Pulsar usage on SURF Research Cloud
Author(s) | Helena Rasche Mirela Minkova |
Reviewers |
OverviewQuestions:Objectives:
How do I start a Pulsar instance on SURF Research Cloud?
How do I connect to Pulsar?
Requirements:
Be able to attach a Pulsar node to Galaxy
Send jobs to Pulsar
- Access to the SURF Research Cloud
- SRAM authentication
- An SSH key connected to your account
- Have a basic understanding of how Galaxy works
Time estimation: 30 minutesLevel: Introductory IntroductorySupporting Materials:
Published: Dec 18, 2024Last modification: Dec 19, 2024License: Tutorial Content is licensed under Creative Commons Attribution 4.0 International License.
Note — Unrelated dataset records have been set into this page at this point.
Computed values

compound	system	functional	remark	result
surface-hydroxylated m-HfO2(-111) (2.3 OH_t and 2.3 OH_br per nm²)	surface O atom (bonded to Hf, and to Hf of the adsorbate; accepting an H bond from O; level with the adsorbate-free surface's top heavy atom) beside the adsorbed product of the step O-H* + Hf(NEtMe)4 → O-Hf(NEtMe)3* + HNEtMe, surface coverage 0.76 nm⁻²	r2SCAN ΔSCF on r2SCAN+rVV10 geometries	its lab check passed, but had no case like this; the product may have lower forms	core-level O 1s binding energy (from the vacuum level of the adsorbate-free surface, calibrated to one measured line) 534.95 eV; core-level O 1s binding-energy shift (relative to the substrate's own line) -0.25 eV; initial-state part of the O 1s shift (relative to the substrate's own line) -0.26 eV; final-state (screening) part of the O 1s shift (relative to the substrate's own line) 0.01 eV
α-cristobalite SiO2(101) with 4.9 single silanols per nm²	surface O atom (bonded to Si, and to Mo of the adsorbate; 0.3 Å below the adsorbate-free surface's top heavy atom) beside the adsorbed product of the step O-Mo(NtBu)2(NMe2)* + H → O-Mo(NtBu)2* + HNMe2 (earlier: Mo(NtBu)2(NMe2)2 binds at O-H and loses NMe2 as HNMe2), coverage 0.61 per nm²	HSE06 ΔSCF on r2SCAN+rVV10 geometries	its lab check passed, but had no case like this; the product may have lower forms	core-level O 1s binding energy (from the vacuum level of the adsorbate-free surface, calibrated to one measured line) 536.52 eV; core-level O 1s binding-energy shift (relative to the substrate's own line) -1.43 eV
bare (0001) surface of α-Al2O3	O atom (bonded to Mo, and to Al of the surface) of intact adsorbed MoOCl4, surface coverage 0.73 nm⁻²	r2SCAN ΔSCF on r2SCAN+rVV10 geometries	its lab check passed, but had no case like this; partly dissociated, with a bond stretched by over 18%; a bond of the surface opens; less sure, as electrons probably drifted into a level that the hole pulls down	core-level O 1s binding energy (from the vacuum level of the adsorbate-free surface, calibrated to one measured line) 537.37 eV; core-level O 1s binding-energy shift (relative to the substrate's own line) 2.03 eV; final-state (screening) part of the O 1s shift (relative to the substrate's own line) -1.44 eV
clean CoSi2(111) surface with Si–Co–Si trilayer termination	O atom (bonded to 2 Si of the surface; one of 2 alike) of reacted O2 (split into 2 × O (on Si)), surface coverage 0.91 nm⁻²	PBEsol ΔSCF on r2SCAN+rVV10 geometries	its lab check passed, but had no case like this; other products may be lower	core-level O 1s binding energy (from the Fermi level, calibrated to one measured line) 530.40 eV
Ru(0001) (clean surface)	O atom (in C5H7CuO2; bonded to C, and to Ru of the surface) of the adsorbed product of the step Cu(acac)2 → Cu(acac)* + acac*, surface coverage 0.99 nm⁻²	PBEsol ΔSCF on r2SCAN+rVV10 geometries	its lab check passed, but had no case like this; the product may have lower forms	core-level O 1s binding energy (from the Fermi level, calibrated to one measured line) 530.88 eV
amorphous HfO2 between TaN(001) electrodes with 4.8 more O per nm²	O atom (bonded to 3 Hf at 2.09 to 2.15 Å; 1.9 Å from the defect's centre; 4.3 Å into the amorphous HfO2 from the electrode's outer plane) at an O vacancy (3.8 Å into the amorphous HfO2 from the electrode's outer plane) in a stack	PBEsol ΔSCF on r2SCAN geometries	atoms' shifts narrowly missed their lab check; one small model of the interface; the stack has a lower, rebuilt form; the oxide's binding energies are probably too high	core-level O 1s binding energy (from the Fermi level, calibrated to one measured line) 531.73 eV
Ir(111), with a quarter layer of O in fcc hollows (2×2)	O atom (bonded to O, and to Ir of the surface) of intact adsorbed O2, coverage 0.98 per nm²	r2SCAN ΔSCF on r2SCAN+rVV10 geometries	-	core-level O 1s binding energy (from the Fermi level, calibrated to one measured line) 530.62 eV
clean NiSi(010) slab (Miller indices referred to the Pnma cell with b shortest)	O atom (bonded to 2 Si of the surface; one of 2 alike) of reacted O2 (split into 2 × O (on Si)), surface coverage 0.89 nm⁻²	PBEsol ΔSCF on r2SCAN+rVV10 geometries	its lab check passed, but had no case like this; the thin slab distorts; the surface is metastable, as it has a lower form; other products may be lower	core-level O 1s binding energy (from the Fermi level, calibrated to one measured line) 530.55 eV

The GTN Framework is licensed under MITversion Revision: 3
Using Pulsar via the SURF Research Cloud (SRC) allows researchers to start Pulsar instances on-demand to expand their computational resources and even access GPUs to help and analyze their data in a secure environment following the General Data Protection Regulations (GDPR).
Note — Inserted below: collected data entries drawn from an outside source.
DFT results

| Formula | System | Functional | Remark | Result |
|---|---|---|---|---|
| Mo(110) surface with a 1/2 ML (2×1) oxygen overlayer in threefold sites | C atom (bonded to 3 H and C) of intact adsorbed butanal, θ = 0.89 nm⁻² | RPBE ΔSCF on r2SCAN+rVV10 geometries | not checked against measurements; the hole is probably overscreened in this small cell | core-level C 1s binding-energy shift (relative to C bonded to 3 H and C in gaseous butanal, after adding the adsorbate-free surface's work function) -0.99 eV |
| α-cristobalite SiO2 (101) with a trimethylsiloxy grafting density of 2.4 nm⁻² and a surface OH density of 2.4 nm⁻² | C atom (bonded to 2 H, C and Al; C-C 1.53 Å, C-Al 1.98 Å) of intact adsorbed AlEt3, θ = 0.61 nm⁻² | HSE06 ΔSCF on r2SCAN+rVV10 geometries | not checked against measurements; one of several forms of this termination | XPS chemical shift of C 1s with respect to C bound to 2 H, C and Al in gaseous triethylaluminium -1.49 eV |
| 2×1-reconstructed Si(100) slab with both atoms of every dimer singly F-terminated | C atom (in C5H5N; bonded to H, C and N) of reacted pyridine (inserted into a surface Si-Si bond), θ = 0.85 nm⁻² | r2SCAN ΔSCF on r2SCAN+rVV10 geometries | not checked against measurements; other products may be lower | core-level C 1s binding-energy shift (relative to C bonded to H, N and C in gaseous pyridine) -0.40 eV; initial-state part of the C 1s shift (relative to C bonded to H, N and C in gaseous pyridine) 1.57 eV; final-state (screening) part of the C 1s shift (relative to C bonded to H, N and C in gaseous pyridine) -1.97 eV |
| bare monoclinic HfO2(-111) | C atom (bonded to 3 H and Si; one of 6 alike) of intact adsorbed SiMe3(NHSiMe3), coverage 0.76 per nm² | HSE06 ΔSCF on r2SCAN+rVV10 geometries | not checked against measurements; at best metastable, as a reacted form is lower | core-level C 1s binding-energy shift (relative to C bonded to 3 H and Si in gaseous SiMe3(NHSiMe3)) 0.27 eV |
| amorphous Al2O3 surface at a coverage of 7.2 OH per nm² | C atom (in C12H33HfN4; bonded to 2 H, N and C; C-N 1.48 Å, C-C 1.52 Å) of reacted Hf(NEtMe)4 (turned into C12H33HfN4 (with H from the slab, on O)), θ = 0.45 nm⁻² | r2SCAN ΔSCF on r2SCAN+rVV10 geometries | not checked against measurements; one small patch, and a learned potential made the glass; the surface is metastable, as it has a lower form; other products may be lower | carbon 1s core-electron binding energy shift (ΔCEBE) from C bonded to 2 H, N and C in gaseous tetrakis(ethylmethylamino)hafnium 0.45 eV; initial-state part of the C 1s shift (relative to C bonded to 2 H, N and C in gaseous Hf(NEtMe)4) 1.12 eV; final-state (screening) part of the C 1s shift (relative to C bonded to 2 H, N and C in gaseous Hf(NEtMe)4) -0.67 eV |
| adsorbate-free Ru (0001) facet | C atom (in C2H6N; bonded to 3 H and N; C-N 1.45 Å) of the adsorbed product of the step Ta(NMe2)5 → Ta(NMe2)4* + NMe2*, θ = 0.99 nm⁻² | PBEsol ΔSCF on r2SCAN+rVV10 geometries | not checked against measurements; the product may have lower forms | shift in carbon 1s binding energy from that of carbon bonded to 3 H and N in gaseous pentakis(dimethylamino)tantalum, after addition of the adsorbate-free surface's work function 0.20 eV |
| Ir(111)-(2×2) with 0.25 ML of O in fcc sites | C atom (in C4H10AlO; bonded to 3 H and C; C-C 1.51 Å) of reacted AlMe2(OiPr) (split into C4H10AlO (on Ir and O) and CH3 (on O)), θ = 0.98 nm⁻² | r2SCAN ΔSCF on r2SCAN+rVV10 geometries | not checked against measurements; other products may be lower | core-level C 1s binding-energy shift (relative to C bonded to 3 H and C in gaseous AlMe2(OiPr), after adding the adsorbate-free surface's work function) -0.66 eV; initial-state part of the C 1s shift (relative to C bonded to 3 H and C in gaseous AlMe2(OiPr), after adding the adsorbate-free surface's work function) 1.71 eV; final-state (screening) part of the C 1s shift (relative to C bonded to 3 H and C in gaseous AlMe2(OiPr), after adding the adsorbate-free surface's work function) -2.37 eV |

Simulation summary

r2SCAN gives Mg2Ru5AlP2 in P4/mbm a reflectance dip wavelength of 420 nm and a R at the reflectance dip of 35 %.

r2SCAN gives Sr2Au6Al in Fm-3m, cubic a reflectance dip wavelength of 690 nm and a R at the reflectance dip of 64 %.

r2SCAN predicts that Y3Ru2Ge in P4/mmm, tetragonal has a reflectance dip wavelength of 460 nm and a R at the reflectance dip of 43 %.

r2SCAN gives RhZn6 in Fm-3m, cubic a reflectance dip wavelength of 540 nm and a R at the reflectance dip of 41 %.

r2SCAN+rVV10 predicts that La4Y3S8 in C2/m, monoclinic has a reflectance dip wavelength of 530 nm and a R at the reflectance dip of 8 %.

r2SCAN predicts that LaPdZn2 in Cmcm, orthorhombic has a reflectance dip wavelength of 670 nm and a R at the reflectance dip of 54 %.

r2SCAN gives Hf2PtAs in P2_1/m, monoclinic a reflectance dip wavelength of 580 nm and a R at the reflectance dip of 41 %.

r2SCAN gives RhPtAg in P4/nmm, tetragonal a reflectance dip wavelength of 430 nm and a R at the reflectance dip of 64 %.

r2SCAN predicts that CuTaNbTe4 in Pm, monoclinic has a reflectance dip wavelength of 720 nm and a R at the reflectance dip of 32 %.

r2SCAN predicts that Pt2NiAl in Fm-3m, cubic has a reflectance dip wavelength of 590 nm and a R at the reflectance dip of 40 %.

r2SCAN gives Sr2CaGa4 in Immm, orthorhombic a reflectance dip wavelength of 460 nm and a R at the reflectance dip of 41 %.

r2SCAN gives Y3Mg3AgZn2 in P-62m, hexagonal a reflectance dip wavelength of 490 nm and a R at the reflectance dip of 54 %.

r2SCAN predicts that ScNiRhIn in F-43m, cubic has a reflectance dip wavelength of 500 nm and a R at the reflectance dip of 41 %.

r2SCAN gives Sc3Rh4In in R-3m, rhombohedral a reflectance dip wavelength of 420 nm and a R at the reflectance dip of 34 %.

r2SCAN predicts that YCu8In3 in R3m, rhombohedral has a reflectance dip wavelength of 440 nm and a R at the reflectance dip of 57 %.

r2SCAN gives Zn7Ga3 in P-1, triclinic a reflectance dip wavelength of 650 nm and a R at the reflectance dip of 75 %.

r2SCAN gives BaSrPdAg in F-43m, cubic a reflectance dip wavelength of 610 nm and a R at the reflectance dip of 45 %.

r2SCAN predicts that Y2PtS in R-3m has a reflectance dip wavelength of 400 nm and a R at the reflectance dip of 24 %.

r2SCAN predicts that LaScRh in P4/nmm, tetragonal has a reflectance dip wavelength of 660 nm and a R at the reflectance dip of 44 %.

r2SCAN+rVV10 gives Ta2NbTe6 in C2/m a reflectance dip wavelength of 400 nm and a R at the reflectance dip of 35 %.

r2SCAN gives YZnF6 in Fm-3m, cubic a reflectance dip wavelength of 600 nm and a R at the reflectance dip of 0.0 %.

r2SCAN predicts that ScZr4Pd5 in P4/mmm has a reflectance dip wavelength of 420 nm and a R at the reflectance dip of 25 %.

r2SCAN predicts that SmPdSb in P6_3/mmc, hexagonal has a reflectance dip wavelength of 430 nm and a R at the reflectance dip of 37 %.

r2SCAN predicts that YPdAl3 in Pnma, orthorhombic has a reflectance dip wavelength of 480 nm and a R at the reflectance dip of 48 %.

r2SCAN gives Zr4CuInN2 in P-6m2 a reflectance dip wavelength of 560 nm and a R at the reflectance dip of 47 %.

r2SCAN gives ScZr2Ir3 in P4/mmm, tetragonal a reflectance dip wavelength of 510 nm and a R at the reflectance dip of 36 %.

r2SCAN predicts that CaRhIrGe2 in I-4m2 has a reflectance dip wavelength of 440 nm and a R at the reflectance dip of 38 %.

r2SCAN gives YPd2Zn2 in P2_1/m, monoclinic a reflectance dip wavelength of 440 nm and a R at the reflectance dip of 41 %.

r2SCAN gives Hf8RhPd3 in P4/mmm, tetragonal a reflectance dip wavelength of 420 nm and a R at the reflectance dip of 51 %.

r2SCAN predicts that Ti4N in Pm-3m, cubic has a reflectance dip wavelength of 520 nm and a R at the reflectance dip of 45 %.

r2SCAN gives Sc3RhPtGa3Ge in P-6, hexagonal a reflectance dip wavelength of 420 nm and a R at the reflectance dip of 45 %.

r2SCAN+rVV10 gives La3TiSb5 in P6_3/mcm, hexagonal a reflectance dip wavelength of 480 nm and a R at the reflectance dip of 45 %.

There are two main use cases we envision this role being useful for:
- Saving costs on SRC
- Maybe you’re already running Galaxy in SRC, but you don’t want to run a GPU node because it is very expensive. By using the SRC Pulsar Catalog Item, you can launch a node to do computations and then shut it down when you’re done, saving money. Pulsar instances can be started and stopped on demand, depending on personal cases and requirements, giving you a lot of freedom!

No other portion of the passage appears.